Polars has always been optimized for fast and efficient performance on a single machine. However, when querying large datasets from cloud storage, performance is often constrained by the I/O limitations of a single node. By scaling horizontally, these download limitations can be significantly reduced, allowing users to process data at scale.
Distributed engine is in open beta
The distributed engine currently supports most of Polars API and datatypes. Follow the tracking issue to stay up to date.
Using distributed engine
To execute queries using the distributed engine, you can call the distributed()
method.
lf: LazyFrame
result = (
lf.remote()
.distributed()
.execute()
)
Example
This example demonstrates running query 3 of the PDS-H benchmarkon scale factor 100 (approx. 100GB of data) using Polars Cloud distributed engine.
Run the example yourself
Copy and paste the code to you environment and run it. The data is hosted in S3 buckets that use AWS Requester Pays, meaning you pay only for pays the cost of the request and the data download from the bucket. The storage costs are covered.
First import the required packages and point to the S3 bucket. In this example, we take one of the PDS-H benchmarks queries for demonstration purposes.
import polars as pl
import polars_cloud as pc
lineitem_sf100 = pl.scan_parquet("s3://polars-cloud-samples-us-east-2-prdv/pdsh/sf100/lineitem/*.parquet",
storage_options={"request_payer": "true"})
customer_sf100 = pl.scan_parquet("s3://polars-cloud-samples-us-east-2-prd/pdsh/sf100/customer/*.parquet",
storage_options={"request_payer": "true"})
orders_sf100 = pl.scan_parquet("s3://polars-cloud-samples-us-east-2-prd/pdsh/sf100/orders/*.parquet",
storage_options={"request_payer": "true"})
After that we define the query. Note that this query will also run on your local machine if you have the data available. You can generate the data with the Polars Benchmark repository.
def pdsh_q3(customer, lineitem, orders):
return (
customer.filter(pl.col("c_mktsegment") == "BUILDING")
.join(orders, left_on="c_custkey", right_on="o_custkey")
.join(lineitem, left_on="o_orderkey", right_on="l_orderkey")
.filter(pl.col("o_orderdate") < pl.date(1995, 3, 15))
.filter(pl.col("l_shipdate") > pl.date(1995, 3, 15))
.with_columns(
(pl.col("l_extendedprice") * (1 - pl.col("l_discount"))).alias("revenue")
)
.group_by("o_orderkey", "o_orderdate", "o_shippriority")
.agg(pl.sum("revenue"))
.select(
pl.col("o_orderkey").alias("l_orderkey"),
"revenue",
"o_orderdate",
"o_shippriority",
)
.sort(by=["revenue", "o_orderdate"], descending=[True, False])
)
The final step is to set the compute context and run the query. Here we're using 5 nodes with 10
CPUs and 10GB memory each. Show()
will return the first 10 rows back to your environment. The
query takes around xx seconds to execute.

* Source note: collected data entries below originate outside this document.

First-principles data

At the r2SCAN+rVV10 level, tin(100)/niobium carbide (001) shows a work of separation of 1.10 J/m², a work of adhesion (at most twice the metal's surface energy) of 1.10 J/m², a contact angle of 31.0 degrees and a spacing of 2.66 Å.
According to r2SCAN+rVV10 with HSE06 band edges, a film of PtCoO2(0001) on indium monoselenide (0001) (P-6m2), fit 2 (remark: this method failed a lab check: a barrier's change between two metals on one substrate) has an electron barrier of 0.202 eV and a hole barrier of 0.900 eV.
According to HSE06 + SOC, the junction between gallium arsenide and GaP0.5625As0.4375 grown on GaAs(001) has an electron barrier from the first layer into the second of 0.254 eV, a hole barrier from the first layer into the second of 0.152 eV, a calculated first layer's gap of 1.30 eV and a calculated second layer's gap of 1.71 eV.
At the r2SCAN with HSE06 band edges level, a VSi/a-Al2O3 gate stack (remark: a learned potential made the glass; doubtful) shows a hole barrier of 4.13 eV.
At the r2SCAN+rVV10 level, I4/mcm SrS2(001) on Fm-3m NaBr(100), fit 2 shows a work of separation of 0.286 J/m², a shortest distance across of 2.96 Å and an interface dipole of 0.00213 eV.
According to r2SCAN+rVV10, lanthanum monoselenide (100) on beryllium sulfide (100) (remark: this method failed a lab check: work of separation) has a work of separation of 0.890 J/m².
At the r2SCAN+rVV10 level, ruthenium aluminide (100) on sodium lutetium sulfide (0001), fit 4 shows a shortest distance across of 2.33 Å and an interface dipole of 3.59 eV.
At the r2SCAN+rVV10 level, zinc telluride (100) on gallium telluride (20-1) shows a work of separation of 0.206 J/m², a shortest distance across of 2.85 Å and an interface dipole of 0.519 eV.
According to r2SCAN+rVV10, tin(100) on Zr5Te4(110) has a work of separation of 0.969 J/m², a shortest distance across of 3.07 Å and a contact potential of 0.420 eV.
According to r2SCAN+rVV10, thulium(0001) on aluminum(111) has a work of separation of 2.73 J/m², a shortest distance across of 2.84 Å and a contact potential of -0.680 eV.
At the r2SCAN+rVV10 with HSE06 band edges level, Fm-3m LaP(100) on Ia-3 Gd2O3(110) (remark: 4f levels left out) shows a valence offset (film less substrate) of 2.97 eV and a conduction offset (film less substrate) of -2.34 eV.
According to r2SCAN+rVV10, TaRuSb(100) on Ba2ZrO4(001), fit 2 has a work of separation of 1.44 J/m², a shortest distance across of 2.00 Å and an interface dipole of 1.96 eV.
At the r2SCAN+rVV10 level, Ca3AsN(110) on molybdenum diselenide (0001) shows a work of separation of 0.538 J/m², a shortest distance across of 3.05 Å and an interface dipole of -1.85 eV.
At the r2SCAN+rVV10 level, Pm-3n V3Sn(110) on I-42d CuInSe2(110) shows a shortest distance across of 2.39 Å and an interface dipole of -1.21 eV.
According to r2SCAN+rVV10, aluminum(110) on magnesium aluminate (110) (remark: this method failed a lab check: work of separation) has a work of separation of 1.48 J/m².
At the r2SCAN+rVV10 level, niobium gallium carbide (10-10) on copper(110), fit 2 shows a work of separation of 2.89 J/m², a shortest distance across of 1.96 Å and a contact potential of -0.355 eV.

ctx = pc.ComputeContext(workspace="your-workspace", cpus=4, memory=4, cluster_size=5)
pdsh_q3(customer_sf100, lineitem_sf100, orders_sf100)
.remote(ctx)
.distributed()
.show()
Try on SF1000 (approx. 1TB of data)
You can also run this example on a higher scale factor. The data is available on the same bucket. You can change the URL from sf100
to sf1000
.